Enshrining Accessibility at Every Level
When I started to learn HTML, I began with basic elements like h1
, p
, div
, and button
.
I learned about semantics, creating sections with headings, and styling elements with CSS.
Unconsciously, I was laying a foundation of knowledge on how to build accessible websites.
When I began specialising in accessibility, this foundation made it much easier for me to grasp a lot of the web accessibility guidelines and rules—I already knew how to apply most of them.
In 2014—eight years in as a front-end developer—I attended a talk by Heydon Pickering in which he mentioned accessibility. This is when I realised that semantics play an important role in accessibility. Before that talk, I had only written semantic HTML because that’s what I had learned to do. Looking back, I now realise that it shouldn’t have taken eight years before I learned about something as important as accessibility.
In those eight years, I read a lot of articles about various web-related topics. I don’t remember accessibility being a prominent part of those articles. This is something that most certainly has improved since then—a lot of articles now explicitly mention accessibility. That’s so cool!
We all play our part in the accessibility of content. So we should all have some accessibility knowledge that relates to our part of the puzzle. From media managers that make sure the videos have subtitles to developers that know when to use ARIA and when not to. This also includes the people in charge of projects, such as product owners, department heads, and CEOs. These are the people that actually have the power to make accessibility a project requirement and establish it as a goal that everyone has to work towards.
It’s difficult to be the only person who fights for accessibility. And we shouldn’t have to fight.
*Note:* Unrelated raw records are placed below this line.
compound, symmetry, functional, result
Ag2SiTe2S, Cmc21, r2SCAN+rVV10, V/N 26.4 Å³ per atom
HgGa4As4S, R3m, hybrid DFT (HSE06), highest principal lattice thermal conductivity at 300 K from the Peierls–Boltzmann equation with the HSE06 hybrid functional 9.13 W/(m·K)
Mg2Nb2O7, C2/m, DFT (r2SCAN), bulk modulus B0 110 GPa
CdIn3AsTe4, P1, DD-r2SCANH with spin-orbit coupling, lowest direct band-to-band transition energy minus band gap in DD-r2SCANH 0.00 eV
Simulation summary

Crystal & Symmetry & Case & Functional & Remark & Result & experiment \\
\hline
O6 Ru1 Sn1 Sr2 & #123 & at 8 GPa & vdW-DF-cx & not the ground state & electronic density of states near the Fermi level (within about 0.2 eV) 0.421 states/eV per atom & - \\
Ca1 Cl2 & - & nanosheet & r²SCAN & - & a 4.098 Å; average nearest-neighbor distance 2.752 Å; distance between the outermost atomic planes 2.813 Å; shortest Ca–X distance (X in the first shell) 2.752 Å; maximum distance from Ca to its first-shell neighbors 2.752 Å & - \\
Mo1 S1 Se1 & #8 & +1% biaxial strain in the (100) plane & PBE+D3(BJ) & - & maximum distance from S to its first-shell neighbors 2.419 Å; out-of-plane strain ε$_{⊥}$ for the (100) orientation -0.376 % & - \\
Ca1 Mn2 Te3 & #164 & - & GGA-PBEsol & not the ground state & net magnetic moment μ 1.58 μB per atom & - \\
ordered GaSe$_{0.625}$S$_{0.375}$ & #156 & - & PET-OMat-S+D3(BJ) (machine-learned potential) & without LO-TO splitting & highest optical phonon frequency at Γ 326 cm⁻¹ & - \\
ordered AlP$_{0.5}$As$_{0.5}$ & #160 & - & GGA-PBEsol & - & crystal density 3.064 g/cm3; average nearest-neighbor distance 2.393 Å; a 3.942 Å; c lattice constant 19.32 Å; d$_{min}$(Al–any atom) 2.371 Å & - \\
simple cubic Bi & - & at 0.5 GPa & WC & - & total DOS at the Fermi energy 0.556 states/eV per atom; average band velocity magnitude at E$_{F}$ 17.09 10⁵ m/s; polycrystalline shear modulus in the Voigt-Reuss-Hill approximation 19.57 GPa; Young's modulus (Voigt–Reuss–Hill average) 52.57 GPa; C$_{11}$ 143.5 GPa; C$_{12}$ 12.06 GPa & Bi (R-3m) at ambient pressure: shear modulus 12 GPa, Young's modulus 32 GPa (in tension) \\
In1 Si1 & #119 & - & r²SCAN & doubtful: it includes the strain energy of another functional's geometry & formation enthalpy 0.46 eV/atom & - \\
Li1 Pt7 & #225 & - & GGA-PBEsol & - & ν$_{VRH}$ 0.333; longitudinal acoustic velocity (polycrystalline average) 4.557 km s⁻¹; polycrystalline transverse sound velocity 2.278 km s⁻¹; Debye temperature from elastic constants 312.0 K & - \\
kesterite Cu$_{2}$ZnSnS$_{4}$ & - & +4.5% uniaxial strain along [100] & GGA-PBE & - & energy difference ΔE with respect to the unstrained lattice 6.378 meV per atom; uniaxial stress (tension positive) 2.347 GPa & - \\
Au1 Pt1 & #187 & - & GGA-PBE & - & formation enthalpy 0.05 eV/atom & - \\
I2 Mo1 P2 W1 & #187 & at 4 GPa & PBE+D3(BJ) & - & a 3.304 Å; c lattice constant 12.05 Å; crystal density 8.683 g/cm3; average nearest-neighbor distance 2.598 Å; shortest W–X distance (X in the first shell) 2.430 Å; maximum distance from W to its first-shell neighbors 2.430 Å & - \\
MgAgAs-type ScAuSn & - & - & rev-vdW-DF2 & - & ν$_{VRH}$ 0.287; longitudinal acoustic velocity (polycrystalline average) 4.189 km s⁻¹; polycrystalline transverse sound velocity 2.288 km s⁻¹; Debye temperature from elastic constants 267.7 K & - \\
Co7 Rh1 & #12 & +2% uniaxial strain along [001] & GGA-PBEsol & - & theoretical bandgap 0.00 eV & - \\
Cl2 Pb1 & - & nanosheet, on the lattice of PbBr2 & GGA-PBEsol & - & electron affinity 4.31 eV & - \\
Al3 As2 Sb1 & #156 & -3% biaxial strain in the (0001) plane & MACE-MPA-0 (machine-learned potential) & - & atomic volume 24.3 Å3/atom & - \\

DFT results

[r²SCAN] Li3BaGe2 (C2/m), (40-1) surface: vacuum work function = 2.3 eV
[r2SCAN+rVV10] rhombohedral PdAl, (52-70) facet: vacuum work function = 4.8 eV
[r²SCAN] Tb2Ir2Hg (C2/c), (11-1) surface: vacuum work function = 3.6 eV
[r²SCAN] L10 FeNi (P4/mmm), (101) surface: vacuum work function = 4.9 eV
[r²SCAN] Ti2NbO6 (P-31m), (21-31) surface: vacuum work function = 4.3 eV
[r2SCAN+rVV10] Zr2In3 (P4/m), (121) facet: vacuum work function = 4.2 eV
[r2SCAN+rVV10] Ac5Te7 (C2/m), (11-1) facet: vacuum work function = 3.2 eV
[GGA-PBEsol] MgZr8 (Cmcm), (131) facet: vacuum work function = 3.5 eV
[r²SCAN] AcAl12 (I4/mmm), (310) facet: vacuum work function = 4.0 eV
[r2SCAN+rVV10] CaTl2Bi (P4/mmm), (112) facet: vacuum work function = 3.6 eV
[r²SCAN] Nb6AuSb (Pm-3), (201) surface: vacuum work function = 4.1 eV
[r²SCAN] VIr2Al8 (Immm), (110) surface: vacuum work function = 4.2 eV
[r²SCAN] Ta4NiAl (P4/nbm), (332) facet, no spin: vacuum work function = 4.3 eV
[r²SCAN] Ni3RhGe2 (Pmc21), (010) surface, no spin: vacuum work function = 4.8 eV
[r²SCAN] Zr4PtGa (I422), (112) surface: vacuum work function = 3.7 eV
[r2SCAN+rVV10] GdFeO3-type LaTiO3, (121) facet: vacuum work function = 2.9 eV
[r²SCAN] Fe5Si (P-3m1), (10-13) facet: vacuum work function = 4.0 eV
[r²SCAN] PdZnIn (Pnma), (210) facet: vacuum work function = 4.3 eV
[GGA-PBEsol] MgZrBi (P4/nmm), (001) facet: vacuum work function = 3.8 eV
[RPBE] SnBi (I-4m2), (100) facet: vacuum work function = 4.0 eV
[r²SCAN] Mg3In2Ge3 (Pnma), (100) facet, another cut: vacuum work function = 4.3 eV
[r²SCAN] ScNi2Al (Fm-3m), (110) facet, no spin: vacuum work function = 3.9 eV
[r²SCAN] Pt5Se8 (F-43m), (100) facet: vacuum work function = 5.1 eV
[GGA-PBEsol] Ba3Sn5 (Cmcm), (111) facet: vacuum work function = 2.5 eV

The reason that we have to is that our superiors either don’t know about accessibility or don’t care about it. If only one person fights for accessibility, it’ll remain a personal thing—it won’t become a part of a companies design process. On top of that, there are a lot of different aspects to accessibility, and you cannot expect one person to know all the ins and outs. One specialist per company isn’t enough to create an accessible product.
Every member of the team should be fully behind accessibility. The same way that the team should be fully behind delivering a quality product. After all, accessibility is a big part of the quality of your website.
Accessibility gets increasingly more attention. We need to make sure that people in the right places know about it.